TELSTRA will learn on Thursday whether it is allowed to proceed with plans to turn a small Adelaide-based internet provider into its own Jetstar-like national broadband provider.
Telstra announced plans to buy Adam Internet for about $55 million in late October, but is still waiting for clearance from the competition watchdog.
There are concerns the deal will lessen competition in South Australia and that there are insufficient controls to stop Telstra giving Adam more favourable wholesale prices than other competitors.
Optus, iiNet and business telco Macquarie Telecom have all expressed concerns Adam Internet could undercut their prices if Telstra gives it cheaper access to the copper network.
The chief regulatory officer at iiNet, Steve Dalby, said its main concern was that Telstra would be able to offer "sweetheart deals" to Adam and at the same time absorb all its marketing costs.
"That's something no other telco can do and it's something that if approved could set a precedent for other takeovers," Mr Dalby said in October.
The Australian Competition and Consumer Commission has also raised concerns about this. "Adam Internet relies on Telstra Wholesale [to serve consumers], so you do not want [Adam] getting more favourable terms than other Telstra Wholesale customers," ACCC chairman Rod Sims said.
"We have got to make sure, that in [Telstra] having their wholly owned subsidiary, which was not envisaged with the structural separation undertaking, that there is some mechanism to make sure that Telstra cannot favour Adam Internet."
The problem is Telstra announced the purchase several months after the competition regulator finished writing new competition rules for Telstra, known as the structural separation undertaking. For the first time Telstra is forbidden from giving its own retail division cheaper wholesale access to consumers' phone lines than Telstra's competitors can get. However, the rules did not consider what would happen with a wholly owned subsidiary.
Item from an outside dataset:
["Al", 0.8288, 0.9239, 0.7456], ["Al", 0.6184, 0.6703, 0.937], ["Al", 0.234, 0.7897, 0.719], ["O", 0.9906, 0.2059, 0.9199], ["O", 0.634, 0.1999, 0.7244], ["N", 0.8662, 0.1937, 0.6495], ["Al", 0.6466, 0.3004, 0.8875], ["Si", 0.4553, 0.953, 0.8813], ["N", 0.6152, 0.8061, 0.9617], ["Si", 0.8904, 0.2098, 0.8934], ["Si", 0.4451, 0.1445, 0.777], ["N", 0.5115, 0.2125, 0.8109], ["N", 0.31, 0.141, 0.6546], ["O", 0.6804, 0.9744, 0.7518], ["Si", 0.364, 0.2978, 0.8798], ["N", 0.4, 0.6973, 0.6527], ["O", 0.4651, 0.8888, 0.8483], ["N", 0.957, 0.2925, 0.7003], ["Al", 0.1827, 0.4664, 0.8789], ["Al", 0.1534, 0.0026, 0.739], ["O", 0.0373, 0.146, 0.8227], ["N", 0.676, 0.3382, 0.9608], ["Si", 0.6634, 0.3566, 0.7317], ["Al", 0.3462, 0.9847, 0.6714], ["Al", 0.1474, 0.6479, 0.9456], ["O", 0.1554, 0.6023, 0.904], ["N", 0.1464, 0.816, 0.9603], ["Al", 0.2936, 0.3029, 0.671], ["O", 0.0348, 0.6239, 0.8562], ["N", 0.8299, 0.4659, 0.7483], ["Al", 0.1336, 0.1236, 0.7888], ["O", 0.5161, 0.2989, 0.7559], ["N", 0.5613, 0.1266, 0.8719], ["Si", 0.5776, 0.3847, 0.8252], ["N", 0.0523, 0.4045, 0.8084], ["O", 0.9604, 0.9268, 0.8672], ["N", 0.1341, 0.4331, 0.7463], ["N", 0.0887, 0.8181, 0.7556], ["Al", 0.6422, 0.1792, 0.8345], ["O", 0.7737, 0.8639, 0.7873], ["O", 0.4839, 0.4197, 0.8517], ["N", 0.3269, 0.6903, 0.9597], ["Al", 0.9446, 0.7056, 0.7278], ["Al", 0.8076, 0.8404, 0.6748], ["Si", 0.4603, 0.6012, 0.6727], ["N", 0.1631, 0.8441, 0.6531], ["Al", 0.0977, 0.0427, 0.8456], ["Al", 0.6557, 0.4801, 0.6668], ["O", 0.7798, 0.0526, 0.8822], ["Al", 0.1196, 0.9917, 0.6743], ["O", 0.6632, 0.3375, 0.6495], ["O", 0.9809, 0.9776, 0.6495], ["Si", 0.8235, 0.1116, 0.6833], ["Si", 0.8266, 0.3348, 0.9488], ["Si", 0.8844, 0.7878, 0.8888], ["Si", 0.5286, 0.8801, 0.6682], ["Al", 0.9843, 0.4525, 0.7271], ["O", 0.3595, 0.1923, 0.9644], ["N", 0.8716, 0.0066, 0.7034], ["O", 0.1634, 0.2997, 0.9628], ["N", 0.0257, 0.0685, 0.7536], ["Al", 0.1317, 0.5922, 0.8239], ["N", 0.4908, 0.5742, 0.7504], ["O", 0.1078, 0.9578, 0.8108], ["N", 0.8229, 0.6511, 0.653], ["Al", 0.6121, 0.6913, 0.7838], ["N", 0.4114, 0.8844, 0.6983], ["Si", 0.1239, 0.7251, 0.8871]]}, "definitions": "The barrier for holes is the channel's valence edge less the insulator's, and that for electrons is the insulator's conduction edge less the channel's. By our own rule, the glass's valence edge passes over one filled level for every 20 anions, which in oxides usually puts it 0.2 to 0.7 eV under the highest, and with nitrogen can put it further. Its conduction edge passes over up to as many empty levels that are spread over fewer than ten atoms.", "run_times": ["r²SCAN and HSE06 on the channel's crystal (8 atoms): 8 s on 16 vCPUs (Intel Xeon).", "melt, quench and vibrations of the glass with PET-MAD, 6 runs (130 atoms): 3,363 to 4,250 s each on 4 vCPUs (AMD EPYC).", "r²SCAN relaxation of the glass in the DFT code, 6 runs (130 atoms): 141 to 482 s each on 16 vCPUs (AMD EPYC, Intel Xeon).", "levels of the glass in the DFT code, once with HSE06 and twice with dielectric-dependent PBE0, 6 runs (130 atoms): 267 to 592 s each on 16 vCPUs (Intel Xeon).", "melt and quench of the insulator on the channel with PET-MAD, 10 runs (300 atoms): 1,216 to 1,930 s each on 16 vCPUs (AMD EPYC, Intel Xeon).", "r²SCAN relaxation of the stack in the DFT code, 10 runs (396 atoms): 212 to 589 s each on 16 vCPUs (Intel Xeon)."]}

The other concern is competition in the fixed-line communications market in South Australia. Telstra supplies between 41 per cent and 47 per cent of broadband customers. Adam has fewer than 100,000 residential, business and government customers nationally, but has up to 20 per cent of the broadband market in SA and up to 25 per cent in Adelaide.
This means Telstra would have at least a 60 per cent market share in SA and close to 70 per cent in Adelaide.
Another independent Adelaide-based broadband provider, Internode, was bought by iiNet a year ago.